No. 94-623. Argued March 20, 1995—Decided June 19, 1995

After a New York fruit distributor's produce was damaged in transit from

Morocco to Massachusetts aboard respondent vessel, which was owned by respondent Panamanian company and chartered to a Japanese carrier, petitioner insurer paid the distributor's claim, and they both sued respondents under the standard form bill of lading tendered to the distributor by its Moroccan supplier. Respondents moved to stay the action and compel arbitration in Tokyo under the bill of lading's foreign arbitration clause and the Federal Arbitration Act (FAA). The District Court granted the motion, rejecting the argument of petitioner and the distributor that the arbitration clause was unenforceable under the FAA because, inter alia, it violated 3(8) of the Carriage of Goods by Sea Act (COGSA) in that the inconvenience and costs of proceeding in Japan would "lesse[n] . . . liability" in the sense that COGSA prohibits.
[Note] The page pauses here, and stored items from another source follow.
Computed values

| Crystal | Symmetry | Method | Remark | Theoretical band gap [eV] |
|---|---|---|---|---|
| trigonal TiSrTeO6 | P312, No. 149 | HSE06 | - | 4.39 |
| hexagonal ZnNaP | P6_3/mmc, No. 194 | HSE06 | - | 1.93 |
| tetragonal Au2HoSi2 | I4/mmm, No. 139 | PBEsol | 4f levels left out | 0.00 |
| orthorhombic VNa3O4 | Pmn2_1, No. 31 | HSE06 | - | 5.75 |
| Ni3HfB2O8 | P21/c | r2SCAN+U | - | 3.65 |
| tetragonal NiMn2Li3P3 | P4/nmm, No. 129 | r2SCAN | - | 0.00 |
| cubic PbCaLi2 | Fm-3m, No. 225 | HSE06 | - | 0.00 |
| monoclinic BiTlTe2 | C2/m, No. 12 | r2SCAN+rVV10 | - | 0.51 |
Computed values

[DFT (r2SCAN)] VN in P-6m2, H bound to the N vacancy, H next to 6 V and 8 N: nearest H–V separation = 2.10 angstrom, nearest H–N separation = 2.62 angstrom, off-center displacement of H from the vacancy at the nearest ideal N site = 0.00 angstrom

Q: What does HSE06 give for a (0001) slab of EuHg3 (P63/mmc) (10.1 Å film) (remark: not the ground state)?
A: The work function is 3.66 eV.

Task: estimate the PBEsol result for a (100) slab of Pd5Sn (C2/m) (16.5 Å film).
Answer: work function 4.70 eV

DFT results

[GGA-PBEsol] (0001) Li5Sn2 surface [#166], film 19.8 angstroms in thickness: calculated bandgap = 0.00 eV
[r2SCAN+rVV10] TaWS2Se2 [#156], selenium-site antimony (Sb_Se) (next to 3 W), on 1 of 8 sublattice sites: energy of substitution = 2.27 eV
[GGA-PBEsol] SnCdTe2 [R-3m], (11-20) surface, 4.4 Å film: γ_surf = 0.22 J/m2
[HSE06] YSc2InN4 [I4/mmm], neutral N vacancy (next to 1 In, 4 Sc and 1 Y), 32-atom cell (remark: doubtful): total magnetic moment per cell = 0.241 μB, largest local magnetic moment (spin contribution) = 0.017 μB
[rev-vdW-DF2] Sn2MgO3 [#67], nanosheet, 1L: mean nearest-neighbour distance = 2.115 Å, thickness excluding van der Waals radii = 2.288 Å, cell length a = 5.470 Å, b-axis lattice constant = 16.42 Å
[LDA] SnGeBr2I2 [P2/m], sheet, 3 layers: IP = 6.37 eV
[MACE-MPA-0 (machine-learned potential)] rock-salt LuBi [Fm-3m], (001) surface, 15.3 Å film: γ_surf = 0.44 J/m2
[PBE0@PBE] SnGeO4 [Cmmm], neutral Ge-on-Sn antisite, 24-atom cell: calculated widest band gap in the vicinity of the Fermi level = 3.199 eV, calculated highest occupied to lowest unoccupied eigenvalue gap = 3.199 eV
[revPBE] Ba [Im-3m]: νH = 0.191; vs observed: Poisson's ratio 0.28 (A2, 298 K)
[HSE06@PBE] SiGe [C2/c]: calculated bandgap = 1.05 eV; vs observed: Si0.5Ge0.5 (alloy, amorphous): optical gap 1.45 eV (film, hydrogenated a-Si,Ge:H, about 50 at.% Ge, glow discharge, Tauc plot)
[GGA-PBEsol] zinc-blende CdSe [F-43m], (110) surface, 4.3 Å film: conduction band minimum below the vacuum level = 3.84 eV; vs observed: CdSe (hexagonal, P63mc): electron affinity 4.95 eV
[PBE0] Bi2Ti4O11 [C2/m], Si substituting for Bi, 1 in 4 (remark: doubtful): calculated widest band gap in the vicinity of the Fermi level = 2.793 eV; vs observed: undoped Bi2Ti4O11 (monoclinic, C2/c): optical gap 3.24 eV (powder, UV-Vis diffuse reflectance)
[GGA-PBEsol] rhombohedral BiFeO3 [R3c], Co substituting for Fe, 1 in 6: calculated highest occupied to lowest unoccupied eigenvalue gap = 0.000 eV
[r2SCAN+D3(BJ)] In2BiP [#99]: near-Fermi-level density of states (DOS, window half-width ≈ 0.4 eV) = 0.253 states/eV per atom
[LDA] Ga2TeSe, sheet (remark: doubtful): IP = 5.49 eV
[GGA-PBE] CoSbS (cobalt antimony sulfide) [#198]: cell length a = 5.844 Å; vs observed: a = 5.844 Å (ullmannite type, high-pressure modification, 298 K)
[SevenNet-0+D3(BJ) (machine-learned potential)] rock salt sodium fluoride [#225], neutral lithium interstitial (Li_i), F-rich environment, 32 atoms per supercell: formation enthalpy = -0.48 eV
[r2SCAN+D3(BJ)-ATM] (11-20) ordered Sc0.5In0.5N surface [#156], film 7.1 angstroms in thickness: conduction band minimum below the vacuum level = 3.09 eV
[SevenNet-l3i5 (machine-learned potential)] W2MoCrN4 [#8]: mean atomic volume = 9.8 Å3/atom
[HSE06@PBE] (010) ordered Ga0.4Al0.6P0.4As0.6 surface [#8], film 7.9 angstroms in thickness: IP = 5.80 eV
[rVV10] ordered Sn0.5Ge0.5Sb2Te4 [#8], nanosheet, 2 ML: cleaving energy = 0.48 J/m2
[r²SCAN] kieserite-type MgH2SeO5: calculated bandgap = 4.05 eV
[r²SCAN] (100) WPt3 surface [#139], film 7.8 angstroms in thickness: electron work function = 5.44 eV
[PBE0@PBE] (11-20) Ga2AlN3 surface [#156], film 9.5 angstroms in thickness: conduction band minimum below the vacuum level = 3.14 eV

{"formula": "FeCoAs", "sg": "P-62m", "xc": "r2SCAN meta-GGA", "remark": "In frozen waves, with the same functional and other k-points, the mode nearest to the one at 20 cm⁻¹ lies at 40, so that frequency is doubtful", "highest mode slope [cm-1/GPa]": 3.6, "highest mode Gruneisen parameter": 1.91, "least Gruneisen parameter of modes from 50 cm-1": 1.1, "bulk modulus [GPa]": 160}
{"formula": "Nb2CAs MAX phase", "xc": "r2SCAN meta-GGA", "highest mode slope [cm-1/GPa]": 4.2, "highest mode Gruneisen parameter": 1.51, "least Gruneisen parameter of modes from 50 cm-1": 0.99, "bulk modulus [GPa]": 215, "experiment": "bulk modulus = 224 GPa (295 K, synchrotron X-ray diffraction in a diamond anvil cell to 41 GPa)"}
{"formula": "holmium oxysulfide", "sg": "P-3m1", "xc": "r2SCAN meta-GGA", "highest mode slope [cm-1/GPa]": 3.0, "highest mode Gruneisen parameter": 0.85, "least Gruneisen parameter of modes from 50 cm-1": 0.78, "bulk modulus [GPa]": 134}
{"formula": "B1 rubidium fluoride", "xc": "r2SCAN meta-GGA", "highest mode slope [cm-1/GPa]": 13.5, "highest mode Gruneisen parameter": 2.60, "least Gruneisen parameter of modes from 50 cm-1": 2.6, "bulk modulus [GPa]": 30, "experiment": "bulk modulus = 27 GPa (rocksalt, adiabatic)"}
{"formula": "Sb4Se3S3", "sg": "P21/m", "xc": "r2SCAN+rVV10", "highest mode slope [cm-1/GPa]": -3.4, "highest mode Gruneisen parameter": -0.26, "least Gruneisen parameter of modes from 50 cm-1": -0.32, "bulk modulus [GPa]": 24}
{"formula": "SrGe2F6", "sg": "C2/m", "xc": "r2SCAN+rVV10", "highest mode slope [cm-1/GPa]": 5.7, "highest mode Gruneisen parameter": 0.36, "least Gruneisen parameter of modes from 50 cm-1": -1.4, "bulk modulus [GPa]": 35}
{"formula": "MnGa4 intermetallic", "sg": "Im-3m", "xc": "r2SCAN meta-GGA", "highest mode slope [cm-1/GPa]": 6.6, "highest mode Gruneisen parameter": 1.71, "least Gruneisen parameter of modes from 50 cm-1": -0.8, "bulk modulus [GPa]": 89}
{"formula": "tin disulfide", "sg": "R-3m", "xc": "r2SCAN+rVV10", "highest mode slope [cm-1/GPa]": 3.9, "highest mode Gruneisen parameter": 0.27, "least Gruneisen parameter of modes from 50 cm-1": 0.09, "bulk modulus [GPa]": 25, "experiment": "SnS2 (P-3m1): bulk modulus = 27.9 GPa"}
{"formula": "As2Se3", "sg": "C2/m", "xc": "r2SCAN+rVV10", "highest mode slope [cm-1/GPa]": 0.2, "highest mode Gruneisen parameter": 0.02, "least Gruneisen parameter of modes from 50 cm-1": -0.4, "bulk modulus [GPa]": 24, "experiment": "As2Se3 (amorphous): bulk modulus = 14.038 GPa (298 K, isothermal, ultrasonic interferometry)"}
{"formula": "Ca10(PO4)6Se", "sg": "P-3", "xc": "r2SCAN meta-GGA", "highest mode slope [cm-1/GPa]": 5.5, "highest mode Gruneisen parameter": 0.43, "least Gruneisen parameter of modes from 50 cm-1": -0.2, "bulk modulus [GPa]": 88}
{"formula": "D022 TaAl3", "sg": "I4/mmm", "xc": "r2SCAN meta-GGA", "highest mode slope [cm-1/GPa]": 4.0, "highest mode Gruneisen parameter": 1.56, "least Gruneisen parameter of modes from 50 cm-1": 1.5, "bulk modulus [GPa]": 143}
{"formula": "hafnium triselenide", "sg": "P21/m", "xc": "r2SCAN+rVV10", "highest mode slope [cm-1/GPa]": -2.8, "highest mode Gruneisen parameter": -0.34, "least Gruneisen parameter of modes from 50 cm-1": -0.36, "bulk modulus [GPa]": 36}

First-principles data

| Formula | Space group | System | Method | Remark | Surface formation energy [J m-2] |
|---|---|---|---|---|---|
| CdZn2SSe2 | I-4m2 | (100) surface, 10.0 Å film | HSE06 | - | 0.35 |
| ZrNbSn | I4/mmm, tetragonal | (100) surface, film thickness 8.0 Å | MACE-MPA-0 (machine-learned potential) | - | 1.65 |
| Ag2Cu7 | I4/mmm | (110) surface, 5.8 Å film | r2SCAN | - | 1.44 |
| PtCu4 | I4/mmm | (110) surface, 7.7 Å film | HSE06 | doubtful: it includes the strain energy of another functional's geometry | 1.56 |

Calculations on a (111)-oriented tetragonal RuGa3 surface (space group P42/mnm, No. 136) (top layer 2 Ga, then Ru, from the bulk band edges) with HSE06 yield a valence band maximum below the vacuum level of 4.6 eV. Calculations on the (10-12) surface of CdZnSe2 (space group P3m1) (ending in half a plane of Zn over CdSe, from the bulk band edges) with r2SCAN+rVV10 yield an EA of 4.5 eV.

DFT results

- WNiRbCl6 (space group P312): r2SCAN+U+rVV10 E_f -1.33 eV atom⁻¹
- IrCa3Si (space group Pmc21): PBE E_f -0.36 eV atom⁻¹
Simulation summary

DFT-PBEsol predicts that monoclinic ThCN (space group C2/m, monoclinic) (-2% biaxial strain in the (100) plane) has an E(ε) − E(0) of 4.333 meV atom⁻¹ and a mean in-plane stress (negative in compression) of -2.139 GPa. PET-MAD-S 1.6+D3(BJ) (machine-learned potential) gives PHF2 (space group P212121) (-2% biaxial strain in the (001) plane) an E(ε) − E(0) of 0.881 meV atom⁻¹ and a mean in-plane stress (negative in compression) of -0.565 GPa. EAM (force field) gives tetragonal TiCoCu$_2$ (space group P4mm, tetragonal) (+1.5% biaxial strain in the (001) plane, other dimensions held) (remark: doubtful: it relaxed to a cell whose proportions differ from the given one's by over 8%) an E(ε) − E(0) of 4.010 meV atom⁻¹ and a mean in-plane stress (negative in compression) of 3.122 GPa. SevenNet-l3i5+D3(BJ) (machine-learned potential) gives trigonal Hf$_4$ZrSe$_{10}$ (space group P$\bar{3}$m1, trigonal) (-2.4% biaxial strain in the (0001) plane) an E(ε) − E(0) of 10.76 meV atom⁻¹ and a mean in-plane stress (negative in compression) of -3.005 GPa.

However, the court certified for interlocutory appeal its ruling to compel arbitration, stating that the controlling question of law was "whether [ 3(8)] nullifies an arbitration clause contained in a bill of lading governed by COGSA." In affirming the order to arbitrate, the First Circuit expressed grave doubt whether a foreign arbitration clause lessened liability under 3(8), but assumed the clause was invalid under COGSA and resolved the conflict between the statutes in the FAA's favor.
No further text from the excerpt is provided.